Once we hit about a year and a half and were past the teething, crawling, walking, sleep regression, I thought, finally a full night’s sleep.

But anyone who is a mother knows that even when they are sleeping through the night, we still aren’t.  Any noise that comes out of the child’s room, wakes you up. Depressingly, even a night away from your children, doesn’t bring a full night’s sleep. After you have been programmed to wake up every few hours, that just becomes the new norm.

I was kind of ok with that, I was still getting chunks of sleep here and there. Thinking anything is better than that those first few months. I was a fool. I had no idea what toddler twins would do to my getting a full night’s sleep.

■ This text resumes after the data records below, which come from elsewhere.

According to ML-r²SCAN+rVV10, the AuIn2(111)/1L Sb2Te3 junction has a unrelaxed work of separation of 0.51 J/m².
According to ML-PBE0, interstitial H in B1 N1 (space group F-43m) (remark: further charges may be stable) has a transition level above valence band (+1/0) of 3.97 eV.
At the ML-DFT-r2SCAN level, an amorphous SiO2/HfO2 gate stack with 75% P–25% Ca oxide dipole layer (remark: a learned potential made the glass; this method failed a lab check; the HfO2 is largely crystalline) shows a threshold shift of -0.546 V.
According to ML-DFT-r2SCAN, Tc3Cu on amorphous HfSiO4 with 7 O/nm² between them (remark: a learned potential made the glass; this method failed a lab check) has an effective work function of 5.37 eV.
At the ML-r²SCAN with hybrid band edges level, an a-Sm0.6Hf0.4O1.7 gate dielectric on InAs (remark: a learned potential made the glass; this method failed a lab check; 4f levels left out) shows an electron barrier of 3.27 eV.
According to an ML model of a learned potential, amorphous Si12Sb5Te55Se28 has a density of 4.84 g/cm³.
According to ML-DFT-HSE06, S on Cl's site in NbSeCl3 (space group P2/c) (remark: further charges may be stable) has a transition level above valence band (0/-1) of 0.91 eV.
According to ML-r²SCAN with HSE06 band edges, Ti incorporated on the Zr sublattice in Li6 O9 Ru2 Zr1 (space group Fddd) (in the growth that favours it most) (remark: further charges may be stable) has a formation energy with Fermi level in mid gap of -0.17 eV.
Ga2Bi3Ru5Se2S3 (#4), neutral Bi vacancy, Bi-rich chemical potentials by ML-r2SCAN+rVV10 => ΔEf 2.8 eV
amorphous Co57Si38Ca5 oxide by ML-r2SCAN (remark: a learned potential made the glass) => static dielectric constant 8
RuI3 (#148), substitutional Dy impurity at the Ru site by ML-r2SCAN+rVV10 with HSE06 band edges (remark: further charges may be stable; 4f levels left out) => acceptor ionization energy (0/-1) 0.9 eV
lanthanum scandate (001) covered by SrCaSn (001) by ML-r2SCAN+rVV10 with HSE06 band edges => valence band discontinuity ΔEv (positive if higher in SrCaSn) 4.2 eV
KSb (#19) by ML-HSE06 => predicted VBM–CBM gap 1.2 eV
Zn0.6875Cd0.3125Se/Al0.5Ga0.5As on GaAs(001) by ML-HSE06 with spin–orbit coupling (remark: this method failed a lab check) => valence band discontinuity ΔEv (positive if higher in Zn0.6875Cd0.3125Se) -0.6 eV
aluminum arsenide/Hg0.4375Zn0.25Mg0.3125S0.5Se0.5 heterojunction (substrate: InP(001)) by ML-HSE06 with spin–orbit coupling (remark: this method failed a lab check) => valence band discontinuity ΔEv (positive if higher in AlAs) 0.6 eV
Zn4TeSe3 (#215), migration of the Se interstitial, path: the easiest by ML-r2SCAN on a learned potential's paths => E_mig 0.5 eV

ML estimates for materials that may not exist (not simulated directly).

Zn2CuUO6 [Cmc21] by ML-r2SCAN shifted to the HSE06 gap -> long-wavelength birefringence 0.143
GeHfZr [Pnma] by ML-r2SCAN meta-GGA -> density of states at the Fermi level 0.659 per eV per atom
BaCoGaSbSrZn [R-3m] by ML-r2SCAN+rVV10 -> ρλ along the most favorable axis 34.3 ×10⁻¹⁶ Ω m²
SrIr4O8 [P-1] by ML-r2SCAN+U and HSE06 -> optical birefringence 1.099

Output of a DFT surrogate for materials that may not exist.

Au$_{2}$IrNb [P4$_{2}$/mmc, tetragonal]
functional: ML-DFT-r2SCAN
wavelength of the reflectance dip: 560 nm

In$_{5}$Ni$_{2}$Pt$_{3}$Tb$_{5}$ [R$\bar{3}$m, rhombohedral]
functional: ML-DFT-r2SCAN
wavelength of the reflectance dip: 443 nm

VGaSi [F-43m]
functional: ML-DFT-r2SCAN
wavelength of the reflectance dip: 515 nm

B$_{3}$C$_{10}$Ca$_{4}$Ga$_{3}$Li$_{4}$ [P3m1, trigonal]
functional: ML-DFT-r2SCAN
wavelength of the reflectance dip: 498 nm

Ba$_{2}$Mn$_{4}$SbSn$_{3}$ [Cm, monoclinic]
functional: ML-DFT-r2SCAN
wavelength of the reflectance dip: 498 nm

CaPt$_{2}$ScZn$_{2}$ [P$\bar{3}$m1, trigonal]
functional: ML-DFT-r2SCAN
wavelength of the reflectance dip: 467 nm

Mn24Al5 [I-43m]
functional: ML-DFT-r2SCAN
wavelength of the reflectance dip: 482 nm

BaCa$_{2}$Mg$_{3}$ [P$\bar{3}$m1, trigonal]
functional: ML-DFT-r2SCAN
wavelength of the reflectance dip: 654 nm

CrGe$_{2}$K [P4/mmm, tetragonal]
functional: ML-DFT-r2SCAN
wavelength of the reflectance dip: 488 nm

Pu$_{4}$SrTe$_{8}$Y$_{3}$ [R$\bar{3}$m, rhombohedral]
functional: ML-r²SCAN+rVV10
wavelength of the reflectance dip: 523 nm

AuRh$_{3}$Sc$_{3}$Si$_{2}$ [P$\bar{6}$2m, hexagonal]
functional: ML-DFT-r2SCAN
wavelength of the reflectance dip: 524 nm

Li₂Dy₂₄C [P-4n2]
functional: ML-DFT-r2SCAN
wavelength of the reflectance dip: 602 nm

YCoGe3 [Cmmm]
functional: ML-DFT-r2SCAN
wavelength of the reflectance dip: 535 nm

Bi$_{6}$SbTe$_{5}$ [Pmmn, orthorhombic]
functional: ML-r²SCAN+rVV10
wavelength of the reflectance dip: 606 nm

Ba5Cr3Ru2O14 [P-3m1]
functional: ML-DFT-r2SCAN
wavelength of the reflectance dip: 530 nm

BGaTi$_{2}$ [P6$_{3}$/mmc, hexagonal]
functional: ML-DFT-r2SCAN
wavelength of the reflectance dip: 537 nm

P$_{2}$Pt$_{2}$SrY [P$\bar{3}$m1, trigonal]
functional: ML-DFT-r2SCAN
wavelength of the reflectance dip: 418 nm

As$_{4}$Hf$_{2}$Ni$_{4}$Zr [Pm, monoclinic]
functional: ML-DFT-r2SCAN
wavelength of the reflectance dip: 500 nm

Ag$_{5}$B$_{2}$ZnZr$_{2}$ [I4mm, tetragonal]
functional: ML-DFT-r2SCAN
wavelength of the reflectance dip: 472 nm

AuHf$_{3}$Re$_{2}$ [P4/mmm, tetragonal]
functional: ML-DFT-r2SCAN
wavelength of the reflectance dip: 463 nm

Ir$_{4}$MgSe$_{3}$Sr$_{2}$ [P$\bar{4}$m2, tetragonal]
functional: ML-DFT-r2SCAN
wavelength of the reflectance dip: 480 nm

LaMgNi [Pnma, orthorhombic]
functional: ML-DFT-r2SCAN
wavelength of the reflectance dip: 555 nm

Nb$_{6}$Pd$_{5}$Zn [Cmmm, orthorhombic]
functional: ML-DFT-r2SCAN
wavelength of the reflectance dip: 419 nm

NiSe [P6$_{3}$/mmc, hexagonal]
functional: ML-DFT-r2SCAN
wavelength of the reflectance dip: 445 nm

Estimates, from a fitted model

# ML-estimated band gap [electronvolts]
Hg0.99Mn0.01I is 2.3
Ge0.29TePb0.71 is 0.36
B1 Gd1 O8 Ta2 is 4.9
Cs2 Dy1 I6 Na1 is 3.8
Li0.5Zn0.46Ga0.5Ge1.54N3 is 3.4
CuDy0.92Nd0.08S2 is 2.2
LiNbCe0.0006Y0.007O3 is 3.9
Dy4Ti0.7Ge0.3Se4O4 is 0.56
La3Bi0.5B0.5O3S3 is 2.1
Si2C6O7 is 5.6
HgF0.06I0.94 is 2.2
Ba3.6Sr2.4Yb2Ge4O17 is 3.7
Mn0.2Zn0.8Bi2Te4 is 0.38
Eu0.07Gd0.93H3O3 is 5.6
VBiS2O8 is 2.3
Al1 Cl3 N3 Rb9 is 1.5
cubic C0.1N1.9 (Pa-3) is 7.1
Na0.94K0.06H3Se2O6 is 4.9
O12 P3 Pb3 Tm1 is 4.3
Rb1 Se11 Y7 is 1.9
Cs2AgBi0.49Sb0.51Br6 is 2.1
MgGeAs2 (magnesium germanium arsenide) is 1.5
CdAl2Se3.95S0.05 is 3.0
S3 Si1 is 3.0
# Machine-learning estimates for known or invented materials (not calculations)

| Crystal | Space group | Theory | Bulk modulus B<sub>0</sub> [GPa] |
|---|---|---|---|
| Zn<sub>4</sub>Ga<sub>4</sub>Bi<sub>4</sub>Te<sub>3</sub>Se | R3m, no. 160 | ML-r2SCAN+rVV10 | 49 |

# Output of a DFT surrogate for possibly hypothetical materials (not simulated directly)

[ML-r2SCAN+rVV10] Fm-3m CaS(100) on Fd-3m MgAl2O4(100), fit 4 (remark: this method failed a lab check): work of separation = 1.46 J/m²
[ML-r2SCAN+rVV10] Ti2C(100)/TaB2(10-11) (remark: this method failed a lab check): work of separation = 3.60 J/m²
[ML-r2SCAN+rVV10] ScGe(010)/ZrRu(110), fit 2 (remark: this method failed a lab check): work of separation = 2.79 J/m²
[ML-r2SCAN+rVV10] W5Si3(101)/Er2O2Se(0001) (remark: this method failed a lab check): work of separation = 1.76 J/m²
[ML-r2SCAN+rVV10] Fm-3m TiC(100) on Fm-3m Ir(111) (remark: this method failed a lab check): work of separation = 3.73 J/m²
[ML-r2SCAN+rVV10] Sb(0001)/Li3Sb(110) (remark: this method failed a lab check): work of separation = 0.46 J/m²
[ML-r2SCAN+rVV10] Ta3AlC2(0001)/In(101) (remark: this method failed a lab check): work of separation = 3.05 J/m²
[ML-r2SCAN+rVV10] SrSn2As2(0001)/trigonal GeO2(10-10) (remark: this method failed a lab check): work of separation = 1.09 J/m²
[ML-r2SCAN+rVV10] AlInAs2(001) [zincblende (100)]/Ta2C(0001) (remark: this method failed a lab check): work of separation = 2.87 J/m²
[ML-r2SCAN+rVV10] CdF2(111)/cubic La2O3(110) (remark: this method failed a lab check): work of separation = 1.10 J/m²
[ML-r2SCAN+rVV10] HfN(100)/La2O2Te(102) (remark: this method failed a lab check): work of separation = 1.01 J/m²
[ML-r2SCAN+rVV10] WSe2(0001)/AlAs(100), fit 2 (remark: this method failed a lab check): work of separation = 0.33 J/m²
[ML-r2SCAN+rVV10] cubic CuI(110)/SrSnO3(001) (remark: this method failed a lab check): work of separation = 0.74 J/m²
[ML-r2SCAN+rVV10] NbB2(0001)/Ba2Bi2O5(100) (remark: this method failed a lab check): work of separation = 2.35 J/m²
[ML-r2SCAN+rVV10] Co2Si(101)/tetragonal PbTiO3(100) (remark: this method failed a lab check): work of separation = 1.86 J/m²
[ML-r2SCAN+rVV10] P-1 Ca2V2O7(001) on R-3m LaSb5O12(10-14) (remark: this method failed a lab check): work of separation = 1.10 J/m²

The toddler years bring a litany of new reasons as to why my kids are still robbing me of much-needed sleep. Here are just a few

  1. Nightmares – this is a legit reason to wake up. I will never get upset in the middle of the night going to their bedside or putting them on our bed because of a nightmare. Though this is one of the least occurring reasons as to why they wake up.
  2. Someone has wet the bed – this too is on the acceptable list. But, also, one of the less frequent reasons for waking in the night.
  3. Sickness – Once they enter school, all bets are off. These kids are sick all the time! And a sick kids means, husband is on the couch and kid(s) are in bed with me, coughing, sneezing, puking in my face. All-night-long.
  4. Stuffy Nose – my boys hate having a stuffy nose. So they wake up, cry they have a stuffy nose, which only exacerbates it, and have to sleep with me sniffing in my face all night long.
  5. Just want to sleep with me – adorable I know, but once one is in our bed, twin telepathy kicks in, waking the other one, Realizing his brother is gone, he then too wants to be in our bed. They both have to sleep near me, so I am wedged in between two beings clinging to me or I sleep at the foot of the bed.
  6. They lost their sock in the middle of the night – this happens at least once a week.
  7. Lost their blanket in the middle of the night – again, once a week if not twice.
  8. They don’t want their socks on anymore – God forbid they just take them off themselves.
  9. Someone lost a stuffed animal – None of the other 50 stuffed animals on their bed will suffice.
  10. The night-light is too bright.
  11. There is no night-light.
  12. They need me to pull up the covers.
  13. Are too cold.
  14. Are too hot.

The list goes on, their reasons are arbitrary, and there seems no end in sight.

Somehow, over three years in, I am back to where I started at the beginning of motherhood, not getting any sleep. Only this time, it is worse, because they are bigger, take up more of the bed, the 7 animals they bring with them take up the other half of the bed and always take my pillow.